French Electricity Provider Fined for Using Weak MD5 Algorithm to Store User Passwords

The French data protection authority penalized Électricité de France €600,000 on Tuesday for failing to comply with the General Data Protection Regulation (GDPR) of the European Union.

The electric utility was accused of violating European law by retaining the passwords for more than 25,800 accounts and hashing them using the MD5 technique as recently as July 2022, according to the Commission Nationale de l’Informatique et des Libertés (CNIL).

Notably, the message digest technique MD5 is regarded as cryptographically broken as of December 2008 because of the possibility of collision attacks.

The regulator also pointed out that 2,414,254 customer accounts’ passwords had simply been hashed, not salted, putting the account holders at risk of online threats.

The investigation also charged EDF with violating GDPR data retention regulations and giving “inaccurate information on the origin of the data obtained.”
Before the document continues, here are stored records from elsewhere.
| Compound | Space group | Case | Method | Migration energy [eV] |
|---|---|---|---|---|
| bismuth trisulfide (Bi₂S₃) | C2/m, #12 | sulfur diffusing interstitially, path: the easiest | ML-r²SCAN+rVV10 on a learned potential's paths | 0.70 |
| Ca₉GeNi₉Sb₂ | Cmcm, #63 | calcium vacancy migration, path: the easiest | ML-r²SCAN on a learned potential's paths | 0.52 |
| Sr₃YMg₄ intermetallic | P4/mmm, #123 | magnesium diffusing interstitially, path: the easiest | ML-r²SCAN on a learned potential's paths | 0.28 |
| NiPdGe (nickel palladium germanide) | P4/nmm, #129 | nickel vacancy migration, path: the easiest | ML-r²SCAN on a learned potential's paths | 1.48 |
| GeNa₄O₃ | Cc, #9 | oxygen diffusing interstitially, ion charge: 2, path: the easiest | ML-r²SCAN on a learned potential's paths | 0.66 |
| Se2S | P63/mmc | S migration by the interstitial mechanism, path: the easiest | ML-r²SCAN on a learned potential's paths | 0.53 |
| Ba₂S₃ (barium sulfide) | C2/c, #15 | barium diffusing interstitially, ion charge: 2, path: the easiest | ML-r²SCAN+rVV10 on a learned potential's paths | 0.59 |
| SrZn₇Se₈ (strontium zinc selenide) | F4̄3m, #216 | zinc vacancy migration, ion charge: 2, path: the easiest | ML-HSE06 on a learned potential's paths | 0.94 |
| Y₂AlSi₂ (yttrium aluminum silicide) | Immm, #71 | silicon diffusing interstitially, path: the easiest | ML-r²SCAN on a learned potential's paths | 0.94 |
| MgAl2GeN4 | I-42m | N migration by the vacancy mechanism, charge: -3, path: the easiest | ML-r²SCAN on a learned potential's paths | 2.11 |
| GeHTi₃ | Pm3̄m, #221 | hydrogen diffusing interstitially, path: the easiest | ML-r²SCAN on a learned potential's paths | 0.66 |
| Ba₃Nd₂O₆ (barium neodymium oxide) | I4/mmm, #139 | oxygen vacancy migration, ion charge: -2, path: the easiest | ML-HSE06 on a learned potential's paths | 0.45 |
| Co₂₁In₂B₆ (cobalt indium boride) | Fm3̄m, #225 | cobalt vacancy migration, path: the easiest | ML-r²SCAN on a learned potential's paths | 1.50 |
| Cs₂MnHfS₄ (cesium manganese hafnium sulfide) | Fddd, #70 | cesium vacancy migration, ion charge: 1, path: the easiest | ML-HSE06 on a learned potential's paths | 0.47 |
| GaCrO3 | Immm | Cr migration by the vacancy mechanism, charge: 2, path: the easiest | ML-HSE06 on a learned potential's paths | 2.71 |
| AlSb | F-43m | Al migration by the vacancy mechanism, charge: 3, path: the easiest | ML-r²SCAN+rVV10 on a learned potential's paths | 1.63 |
| Mn₅N₆ (manganese nitride) | P6₃/mcm, #193 | nitrogen vacancy migration, path: the easiest | ML-r²SCAN on a learned potential's paths | 1.60 |
| Ca₂MnNbO₆ (calcium manganese niobium oxide) | P1̄, #2 | niobium vacancy migration, ion charge: 1, path: the easiest | ML-HSE06 on a learned potential's paths | 2.75 |
| BO₄ScSr | Pnma, #62 | strontium diffusing interstitially, ion charge: 2, path: the easiest | ML-r²SCAN on a learned potential's paths | 0.52 |
| AgFe₂S₃ (silver iron sulfide) | Cmce, #64 | iron diffusing interstitially, ion charge: 1, path: the easiest | ML-r²SCAN+rVV10 on a learned potential's paths | 0.73 |
| Cu₂HgPSe₃Si | Cm, #8 | copper vacancy migration, ion charge: 1, path: the easiest | ML-r²SCAN on a learned potential's paths | 0.73 |
| SrAl4SiRh2O14 | P21 | Sr migration by the interstitial mechanism, charge: 2, path: the easiest | ML-r²SCAN on a learned potential's paths | 1.51 |
| calcia (CaO) | Fm3̄m, #225 | calcium diffusing interstitially, ion charge: 2, path: the easiest | ML-r²SCAN on a learned potential's paths | 0.78 |
| zinc chloroborate (Zn₃B₇O₁₃Cl) | F4̄3c, #219 | chlorine diffusing interstitially, ion charge: 2, path: the easiest | ML-r²SCAN on a learned potential's paths | 0.61 |
| Ba₂CrNbS₆ (barium chromium niobium sulfide) | C2/m, #12 | barium diffusing interstitially, ion charge: 2, path: the easiest | ML-HSE06 on a learned potential's paths | 1.14 |
| palladium (Pd) | Fm3̄m, #225 | palladium diffusing interstitially, path: the easiest | ML-r²SCAN on a learned potential's paths | 0.30 |
| TaRh7 | P-6m2 | Rh migration by the vacancy mechanism, path: the easiest | ML-r²SCAN on a learned potential's paths | 1.61 |
| SrSnSe₃ (strontium tin selenide) | R3̄, #148 | strontium vacancy migration, ion charge: 2, path: the easiest | ML-r²SCAN on a learned potential's paths | 0.70 |
| Zr₂TiO₆ (zirconium titanium oxide) | P321, #150 | zirconium vacancy migration, ion charge: 2, path: the easiest | ML-HSE06 on a learned potential's paths | 2.44 |
| InV3O9 | P21/m | In migration by the interstitial mechanism, charge: 3, path: the easiest | ML-r²SCAN on a learned potential's paths | 1.35 |
| bismuth oxytelluride (Bi₂O₂Te) | I4/mmm, #139 | bismuth vacancy migration, ion charge: 3, path: the easiest | ML-HSE06 on a learned potential's paths | 2.23 |
| Cd₃Li₃P₃S₈Se₄ | Pc, #7 | lithium diffusing interstitially, ion charge: 2, path: the easiest | ML-HSE06 on a learned potential's paths | 0.39 |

The fine’s amount was determined “taking into account the breaches observed and the company’s cooperation and all the actions it has taken during the proceedings to seek compliance with all the alleged breaches,” the CNIL stated.

Less than two weeks prior, the CNIL penalized Discord €800,000 for failing to uphold data retention policies for inactive accounts and enforce strong password policies. The fines are now being issued.